Is there a Doctor in the house?
Every once in awhile, I come across something I just can’t google. Not successfully, anyway. This is one of those things, and I’ll be damned if I can’t seem to get it out of my mind. I feel like doctors might have some insights.
Let’s say you’re THE Guy*. You’re the one person everyone else is counting on to save the day. You go to work, handle your shit, handle a bunch of other people’s shit, too, and then go home. But because you’re THE Guy, you’re the one called the minute anything goes sideways.
There’s nobody else. It’s just you. On-call. All the time. And there’s no backup.
You miss hours of your own parties because work calls. Your phone goes off in the middle of the night. You have to plan your social life around your ability to respond to work matters. Duty calls.
I know it’s bullshit. It’s a repulsive failure of leadership.
But you’re THE Guy—not The MAN. You can’t just say, “Sorry I missed your call, please grow the funk up and figure it out for yourself.” Well, you can, but you probably worked really damn hard to get where you are and would like to find a solution that doesn’t result in career suicide—because if YOU don’t answer, The MAN is the next person called.
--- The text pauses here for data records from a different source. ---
Relaxed structures: Nb3Ag2

Films of Nb3Ag2 with (110) faces were cut to different thicknesses. Each has the bulk's composition, and bare surfaces. The in-plane lattice was held at the bulk's, and all atoms relaxed.

Nb3Ag2 (I4/mmm), relaxed in PBEsol:
{"group": "I4/mmm", "cell": {"a": 3.348, "c": 15.346}, "sites": [["Ag", "4e", 0, 0, 0.2027], ["Nb", "2a", 0, 0, 0], ["Nb", "4e", 0, 0, 0.4034]]}

Nb3Ag2 (I4/mmm), relaxed in r2SCAN+D3(BJ):
{"group": "I4/mmm", "cell": {"a": 3.356, "c": 15.401}, "sites": [["Ag", "4e", 0, 0, 0.2029], ["Nb", "2a", 0, 0, 0], ["Nb", "4e", 0, 0, 0.4034]]}

The (110) surface of Nb3Ag2 (I4/mmm), 4.7 Å film, relaxed in r2SCAN:
10
Lattice="4.7744 0 0 -2.3872 7.7583 0 0 0 15.3674" pbc="T T F"
Ag 2.387 3.19 6.311
Ag 0 4.569 6.311
Nb 2.387 0 6.508
Nb 0 1.495 6.766
Nb 2.387 6.264 6.766
Nb 2.387 1.495 8.601
Nb 0 6.264 8.601
Nb 0 0 8.86
Ag 0 3.19 9.056
Ag 2.387 4.569 9.056

The (110) surface of Nb3Ag2 (I4/mmm), 4.7 Å film, relaxed in PBEsol:
10
Lattice="4.7349 0 0 -2.3674 7.6729 0 0 0 15.3674" pbc="T T F"
Ag 2.367 3.141 6.377
Ag 0 4.532 6.377
Nb 2.367 0 6.541
Nb 0 1.479 6.727
Nb 2.367 6.194 6.727
Nb 2.367 1.479 8.64
Nb 0 6.194 8.64
Nb 0 0 8.827
Ag 0 3.141 8.991
Ag 2.367 4.532 8.991

The (110) surface of Nb3Ag2 (I4/mmm), 4.7 Å film, relaxed in r2SCAN+D3(BJ):
10
Lattice="4.7466 0 0 -2.3733 7.7005 0 0 0 15.3674" pbc="T T F"
Ag 2.373 3.164 6.297
Ag 0 4.536 6.297
Nb 2.373 0 6.507
Nb 0 1.494 6.76
Nb 2.373 6.207 6.76
Nb 2.373 1.494 8.608
Nb 0 6.207 8.608
Nb 0 0 8.86
Ag 0 3.164 9.071
Ag 2.373 4.536 9.071

The (110) surface of Nb3Ag2 (I4/mmm), 7.1 Å film, relaxed in r2SCAN:
15
Lattice="4.7744 0 0 -2.3872 7.7583 0 0 0 17.7348" pbc="T T F"
Ag 2.387 3.123 6.448
Ag 0 4.635 6.448
Nb 2.387 0 6.629
Nb 0 1.383 6.578
Nb 2.387 6.376 6.578
Nb 0 0 8.867
Nb 2.387 1.546 8.867
Ag 0 3.148 8.867
Ag 2.387 4.61 8.867
Nb 0 6.212 8.867
Nb 2.387 0 11.106
Nb 0 1.383 11.157
Nb 2.387 6.376 11.157
Ag 2.387 3.123 11.287
Ag 0 4.635 11.287

The (110) surface of Nb3Ag2 (I4/mmm), 7.1 Å film, relaxed in PBEsol:
15
Lattice="4.7349 0 0 -2.3674 7.6729 0 0 0 17.7348" pbc="T T F"
Ag 2.367 3.091 6.475
Ag 0 4.582 6.475
Nb 2.367 0 6.632
Nb 0 1.386 6.592
Nb 2.367 6.287 6.592
Nb 0 0 8.867
Nb 2.367 1.534 8.867
Ag 0 3.11 8.867
Ag 2.367 4.563 8.867
Nb 0 6.139 8.867
Nb 2.367 0 11.102
Nb 0 1.386 11.142
Nb 2.367 6.287 11.142
Ag 2.367 3.091 11.26
Ag 0 4.582 11.26

The (110) surface of Nb3Ag2 (I4/mmm), 7.1 Å film, relaxed in r2SCAN+D3(BJ):
15
Lattice="4.7466 0 0 -2.3733 7.7005 0 0 0 17.7348" pbc="T T F"
Ag 2.373 3.105 6.447
Ag 0 4.595 6.447
Nb 2.373 0 6.621
Nb 0 1.383 6.57
Nb 2.373 6.317 6.57
Nb 0 0 8.867
Nb 2.373 1.539 8.867
Ag 0 3.125 8.867
Ag 2.373 4.575 8.867
Nb 0 6.161 8.867
Nb 2.373 0 11.114
Nb 0 1.383 11.165
Nb 2.373 6.317 11.165
Ag 2.373 3.105 11.287
Ag 0 4.595 11.287

The (110) surface of Nb3Ag2 (I4/mmm), 9.5 Å film, relaxed in r2SCAN:
20
Lattice="4.7744 0 0 -2.3872 7.7583 0 0 0 20.1021" pbc="T T F"
Ag 2.387 3.131 6.425
Ag 0 4.627 6.425
Nb 2.387 0 6.617
Nb 0 1.395 6.581
Nb 2.387 6.363 6.581
Nb 2.387 1.524 8.804
Nb 0 6.234 8.804
Nb 0 0 8.905
Ag 0 3.141 8.866
Ag 2.387 4.618 8.866
Nb 2.387 0 11.197
Ag 2.387 3.141 11.236
Ag 0 4.618 11.236
Nb 0 1.524 11.299
Nb 2.387 6.234 11.299
Nb 0 0 13.485
Nb 2.387 1.395 13.521
Nb 0 6.363 13.521
Ag 0 3.131 13.677
Ag 2.387 4.627 13.677

The (110) surface of Nb3Ag2 (I4/mmm), 9.5 Å film, relaxed in PBEsol:
20
Lattice="4.7349 0 0 -2.3674 7.6729 0 0 0 20.1021" pbc="T T F"
Ag 2.367 3.095 6.464
Ag 0 4.578 6.464
Nb 2.367 0 6.634
Nb 0 1.395 6.602
Nb 2.367 6.278 6.602
Nb 2.367 1.513 8.825
Nb 0 6.16 8.825
Nb 0 0 8.91
Ag 0 3.105 8.874
Ag 2.367 4.568 8.874
Nb 2.367 0 11.192
Ag 2.367 3.105 11.228
Ag 0 4.568 11.228
Nb 0 1.513 11.277
Nb 2.367 6.16 11.277
Nb 0 0 13.468
Nb 2.367 1.395 13.501
Nb 0 6.278 13.501
Ag 0 3.095 13.639
Ag 2.367 4.578 13.639

The (110) surface of Nb3Ag2 (I4/mmm), 9.5 Å film, relaxed in r2SCAN+D3(BJ):
20
Lattice="4.7466 0 0 -2.3733 7.7005 0 0 0 20.1021" pbc="T T F"
Ag 2.373 3.111 6.431
Ag 0 4.589 6.431
Nb 2.373 0 6.616
Nb 0 1.394 6.577
Nb 2.373 6.307 6.577
Nb 2.373 1.517 8.814
Nb 0 6.183 8.814
Nb 0 0 8.905
Ag 0 3.12 8.869
Ag 2.373 4.58 8.869
Nb 2.373 0 11.197
Ag 2.373 3.12 11.234
Ag 0 4.58 11.234
Nb 0 1.517 11.289
Nb 2.373 6.183 11.289
Nb 0 0 13.486
Nb 2.373 1.394 13.525
Nb 0 6.307 13.525
Ag 0 3.111 13.671
Ag 2.373 4.589 13.671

I could see it being a thing doctors deal with more than most people—many literally deal with life and death situations—but Corporate America isn’t the life and death situation they often make their needs out to be.
What I’m trying to figure out is, how do you retain a semblance of sanity when faced with a choice between likely career suicide and martyrdom—while you’re waiting to jump ship?
Asking for a friend.
*Note: Or Gal. I don’t discriminate, and recognize my privilege. As father of a fierce little six-year old girl yet to be disenfranchised by the realities of our often shitty, archaic, and ignorant society, I am a steadfast believer in equality and merely used these terms as a means of illustrating stereotypical authority and power structures.